MINGJING LIN
蔺明净
Fold-the-Interfashionality
Royal College of Art PhD candidates present innovative 3D printed and pleated costumes for Beijing Opera and a week long exhibition from 28 November - 3 December 2017.
Mixing new technology with traditional craft, PhD researchers from the RCA, Mingjing Lin and Tsai-Chun Huang, utilise the newest developments in 3D printing and traditional Eastern pleating to create a never-before-seen costumes for an exclusive performance of Farewell My Concubine by Beijing Opera singers at the RCA on 1 December 2017. This performance will inform wider research into the relationship between movement, the body and fashion.
This research project examines the future of bringing together 3D printing with pleating and the performance of traditional Beijing opera (or Peking Opera) by creating new pioneering costume. These keep the same shape and form of traditional costumes, but offer more subtlety by using monochrome colours and less embellishment, in keeping with contemporary aesthetics. The 3D-printed parts have been printed using a ground-breaking SLS (selective laser sintering) technique from 3D printers Sinterit creating pleated and woven garments that are as soft and pliable as textiles.
Inter-fashionality
2016.11
Inter-fashionality is a collaborative project and solo-exhibition at the Royal College of Art, discovering the new parameters of 3D printed textile for fashion. The 3D printed garments are co-created by Mingjing Lin and Yingjun Li(associate professor from fashion dept of Tsinghua University).
Qipao is a traditional Chinese dress that was originally wide and loose, it covered most of the woman’s body revealing only the head, hands and tips of the toes. The shape of the garment changed in the 1920s when the area around Shanghai became the center of Eastern trade and local tailors continued shaping and making qipao with traditional ironing technique, but altered the traditional shape into something more form fitting. Prof.

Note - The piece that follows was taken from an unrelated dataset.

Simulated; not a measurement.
{"formula": "MnP2O8", "space_group": "C2/c", "property": "refractive index and optical absorption", "method": {"name": "r²SCAN+U by independent particles, moved to HSE06's gap, without excitons, local fields, phonons or spin–orbit coupling", "program": "dft", "known_error": "We have no test on magnets, and in our tests on 54 other crystals with direct gaps over 1.2 eV, it missed the refractive index measured below the gap by 3% on average."}, "notes": ["In a magnet one shift for all transitions is crude, and those within an ion's own shell, which colour many such crystals, are missing.", "Local fields, which are strong in an O–O pair, would lower the index most along its bond, and can halve the birefringence.", "The onsets share the error of HSE06's gap. In our tests on 44 magnetic insulators of 3d metals, HSE06 missed the measured gap, mostly an edge of absorption, by 0.7 eV on average, and was usually too wide.", "The remaining notes are on the crystal's structure and ground state.", "In our tests on oxides, the gap in r²SCAN with a U missed measured ones by 0.5 eV on average, and was about as often too wide as too narrow.", "r²SCAN+U can choose the wrong magnetic order, or give one to a crystal that really has none."], "structure": {"cell": {"a": 8.866, "b": 4.782, "c": 13.484, "beta": 107.4}, "sites": [["Mn", "4a", 0, 0, 0], ["P", "8f", 0.126, 0.4638, 0.3907], ["O", "8f", 0.0275, 0.2004, 0.3862], ["O", "8f", 0.0865, 0.4229, 0.7725], ["O", "8f", 0.0929, 0.3147, 0.9608], ["O", "8f", 0.2, 0.1099, 0.5863]], "relaxed_in": "r²SCAN+U (U = 1.7 eV on Mn)", "starting_structure": "a calculated one from the Alexandria database"}, "values": {"refractive_index_at_long_wavelengths": 1.88, "electronic_permittivity": 3.53, "refractive_index_at_589_nm": 1.96, "refractive_index_at_589_nm_by_polarisation": {"at 5° from c": 1.89, "along b": 1.91, "nearly perpendicular to the bc plane": 2.07}, "birefringence_at_long_wavelengths": 0.151, "birefringence_at_589_nm": 0.178, "abbe_number": 14, "onset_of_direct_absorption_at_1_per_μm_eV": 3.42, "onset_above_band_gap_eV": 0.06, "onset_of_direct_absorption_at_10_per_μm_eV": 3.64, "direct_absorption_at_589_nm_per_μm": 0, "efficiency_of_an_ideal_solar_cell_0.5_μm_thick_by_direct_absorption_percent": 1.6}, "ground_state": {"method": "r²SCAN+U", "program": "dft", "energy_above_hull_meV_per_atom": 128, "magnetic_order": "antiferromagnetic"}, "notes_on_the_results": {"notes": ["Every transition is moved up by 1.27 eV, which makes the least direct gap 3.37 eV, as in HSE06. That is also its band gap, to within 0.02 eV.", "The transition across r²SCAN+U's least direct gap is weak: its Kane energy 2|p|²/m is 0.05 eV, as a mean over polarisations. That is summed over the 2 transitions within about 0.03 eV of the lowest. No transition at that point up to 3.0 eV higher has a mean Kane energy of 1 eV.", "Some polarisation reaches 1 per μm at 3.39 eV, and at 3.49 eV all of them do, a spread of 0.10 eV. The first polarisation lies at 38° from c and the last at 23° from a, 82° apart.", "Up to 10 eV, the mean ε₂, smoothed by 0.1 eV, has 5 peaks, of which the lowest in energy and the most prominent are 2.7 at 3.8 eV, 3.6 at 4.8 eV, 4.2 at 5.4 eV and 2.5 at 7.2 eV."]}, "run_times": {"this_property": ["HSE06 single point with band energies (44 atoms, 16 k-points, bands at 5 k-points, spin-polarised): 69 s on 32 vCPUs (AMD EPYC).", "r²SCAN+U single point with independent-particle optics (44 atoms, 96 k-points, 48-point k-mesh for the optics, 288 bands, k·p interpolation between the k-points, spin-polarised): 3.4 min on 16 vCPUs (AMD EPYC).", "r²SCAN+U single point with independent-particle optics (44 atoms, 96 k-points, 1 k-point for the optics, 81 empty bands, spin-polarised): 2.7 min on 16 vCPUs (AMD EPYC).", "Together these used 2.2 vCPU-hours."]}}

Li from Tsinghua University has recently completed extensive research into the history of qipao and compiled his finding in his new book, Qipao History from 1920-1940 that crucially explores the historical and social history of the qipao making industry, as well as the pattern cutting and making techniques.
Mingjing Lin (PhD candidate, Textiles) has reinterpreted the traditional garment with modern 3D printing and parametric modelling. With cultural exchange at the heart of the project, the new garments echo tradition in the way they are both sustainable, as they follow a continuous pattern there is little waste material. Mingling was inspired by the ‘one-piece’ pattern of qipao and inspired by the traditional Chinese ironing technique that helps the flat pattern fitted to the body, and how this ancient method of draping can translate across time and space to create a garment that adapts to any body with the same silhouette and beautiful movement.
The modern garments are printed using SLA+FDM printing technique and modeled using parametric modeling technique. Technical support is provided by Peng Xie (University of South California), technical consultancy by Filippo Nassetti (founder of MHOX), organised by 3W studio, curated by Hexagon Collective. A physical performance by Night Clear 19 and Hexagon collective with dancers Luke Crook and Waddah Sinada will take place at the private view and will create links between tradition and modernity and east and west to highlight similarities and essence, despite cultural differences.